Is it too late to sign up for no fault insurance?, July 25, 2011 By Einsatz (USA)

This review is from: 10.5: Apocalypse (DVD)

Difficult to watch, I mean that literally, difficult to watch. Someone was misusing the zoom feature on their camera. If I knew who to blame for this annoyance believe me, I'd post their name here. Half of the time they were invading personal space, the other half they were backing way off. I suppose they were attempting to inject some frenetic action in an otherwise static story. It didn't work; instead, it just came off as drunken and disorderly.
As for the story, I could imagine someone with a clipboard checking off all the plot devices they wanted to utilize in this epic of mass distortion. A spate of messy history/rocky relationships, check. Mystified experts, check. Dead volcanoes erupting, double check. Inspirational flag waving sentiments, check. Anomalies of the scary variety, check. A crazy theory that comes complete with an indispensible crazy old coot, check. Reciting numbers with an excitable voice as though numbers alone were drama enough, check, check, check.
I really don't know what they were trying to achieve with this blunder, but a great movie wasn't part of their agenda. Or. They were just incredibly inept. At any rate, with this doomsday scenario everyone is going to have to relearn geography. Since I have no plans to do that and since I've seen Mount Rushmore destroyed about a b-zillion times in various disaster movies, and really don't care what happened in Vegas....although I do wonder how they thought they could lift a scene from The Poseidon Adventure and not have anyone notice!?
Yeah, not a keeper.


I Pity You NBC!, September 15, 2010 By Amersoc

This review is from: 10.5: Apocalypse (DVD)

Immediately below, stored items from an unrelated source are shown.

Simulation summary

Mn2AlIn (P4/mmm); PBEsol; mean density of states in a window of roughly ±0.4 eV centred on E_F: 0.611 states/eV per atom; degree of spin polarisation around E_F: -38.18 %; maximum atom-resolved spin moment: 2.576 μB; E_MCA (positive: easy axis, negative: easy plane): 0.226 meV/atom; K_MCA (> 0 for an easy axis): 2.481 MJ/m³; orbital magnetic moment of the most magnetic element: 0.021 μB
Y4AlGaSn4 (Pmmm), 1 + 1 superlattice; PBEsol; mean density of states in a window of roughly ±0.4 eV centred on E_F: 0.492 states/eV per atom
TaRuSi (P-6m2); mBEEF; mean density of states in a window of roughly ±0.4 eV centred on E_F: 0.492 states/eV per atom
CrRuFeGa (F-43m); r2SCAN; mean density of states in a window of roughly ±0.4 eV centred on E_F: 0.967 states/eV per atom; degree of spin polarisation around E_F: -9.69 %; maximum atom-resolved spin moment: 2.384 μB
BaSrRuNbO6 (F-43m), (1,1) superlattice; SCAN; mean density of states in a window of roughly ±0.4 eV centred on E_F: 0.432 states/eV per atom; maximum atom-resolved spin moment: 0.000 μB
Mg2Pt2AlGa (P-6m2), 1 + 1 superlattice; revTPSS; mean density of states in a window of roughly ±0.4 eV centred on E_F: 0.303 states/eV per atom
Fe3AlGe2 (P4/mmm); r2SCAN; mean density of states in a window of roughly ±0.4 eV centred on E_F: 0.671 states/eV per atom
Co6AlGa (P4/nmm), (2,2) superlattice; PBEsol; mean density of states in a window of roughly ±0.4 eV centred on E_F: 1.300 states/eV per atom; degree of spin polarisation around E_F: -61.48 %; maximum atom-resolved spin moment: 1.579 μB
NbFe2Pt (P4/mmm); PBEsol; mean density of states in a window of roughly ±0.4 eV centred on E_F: 0.893 states/eV per atom; degree of spin polarisation around E_F: -50.91 %; maximum atom-resolved spin moment: 1.644 μB; orbital magnetic moment of the most magnetic element: 0.044 μB
Li2PbPH (Cmcm); WC; mean density of states in a window of roughly ±0.4 eV centred on E_F: 0.130 states/eV per atom
Ru2CuAl3 (Cmmm); rMS-RPBEl; mean density of states in a window of roughly ±0.4 eV centred on E_F: 0.296 states/eV per atom
CaYSeS (P4/mmm), (3,3) superlattice; r2SCAN+SOC; mean density of states in a window of roughly ±0.4 eV centred on E_F: 0.303 states/eV per atom
LiCu2Pd2In (Imm2), (1,1) superlattice; TM; mean density of states in a window of roughly ±0.4 eV centred on E_F: 0.327 states/eV per atom
MnCoN2 (P-4m2), 2 + 2 superlattice; optB86b-vdW; mean density of states in a window of roughly ±0.4 eV centred on E_F: 0.767 states/eV per atom
La2Y2Mg2AlGa (Pma2), (2,2) superlattice; r2SCAN; mean density of states in a window of roughly ±0.4 eV centred on E_F: 0.694 states/eV per atom
A15 Mo3Ir; LDA; mean density of states in a window of roughly ±0.4 eV centred on E_F: 1.115 states/eV per atom
Mg2Pd3Au3 (P2_1/m), (2,2) superlattice; MGGAC; mean density of states in a window of roughly ±0.4 eV centred on E_F: 0.332 states/eV per atom
WC-type MoC; HSE06; mean density of states in a window of roughly ±0.4 eV centred on E_F: 0.163 states/eV per atom
HfVSe2S2 (P-3m1), (2,2) superlattice; LDA; mean density of states in a window of roughly ±0.4 eV centred on E_F: 0.562 states/eV per atom; degree of spin polarisation around E_F: 65.44 %; maximum atom-resolved spin moment: 1.100 μB
ScCoC2 (Amm2); rVV10; mean density of states in a window of roughly ±0.4 eV centred on E_F: 0.436 states/eV per atom
La2Pd4Sb2AsP (P-4m2), (1,1) superlattice; r2SCAN; mean density of states in a window of roughly ±0.4 eV centred on E_F: 0.360 states/eV per atom
V2Co3Rh3 (R-3m), (1,1) superlattice; r2SCAN+rVV10; mean density of states in a window of roughly ±0.4 eV centred on E_F: 0.797 states/eV per atom
BaSr2CaIr4 (Pm), (2,2) superlattice; LDA; mean density of states in a window of roughly ±0.4 eV centred on E_F: 0.549 states/eV per atom
Sc2Ni8ZnAu (P-4m2), (1,1) superlattice; r2SCAN; mean density of states in a window of roughly ±0.4 eV centred on E_F: 0.812 states/eV per atom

Bad script. Worse science. Throw in some good actors and computer animation to make it seem realistic ... but oh! It doesn't work. Not anymore, NBC. Asteroid was bad. This is worse. You can start with the title, which plagiarizes the title of yet another completely-ignorant-of-science disaster movie, The Day After Tomorrow. (Unlike this, however, TDAT was actually a pretty good movie.)

That in a nutshell describes NBC's 10.5 Apocalypse.

It starts where the original 10.5 left off. Now, I didn't like that movie either, but at least they got right the fact that there is a lot of seismic activity on the West Coast. But then California fell into the ocean. You get the idea that the show's producer got jilted by some Hollywood starlet, and that's why they insisted on destroying Los Angeles and the Hollywood sign. Or, more likely, they just copied every disaster flick since 1990. The scientific problem with that movie is that a.) they turned two fault zones with completely different motions into what is essentially a rift valley, b.) they missed a very good opportunity to show how seismologists actually measure the magnitude of an earthquake - which, by the way, does not increase as the earthquake gets longer, c.) they forgot that nuclear weapons are better at creating or triggering earthquakes than stopping them, and d.) they forgot to realize that magnitude 10.5 earthquakes only happen as the result of asteroid impacts. They could have combined 10.5 and Asteroid and been right about a few things.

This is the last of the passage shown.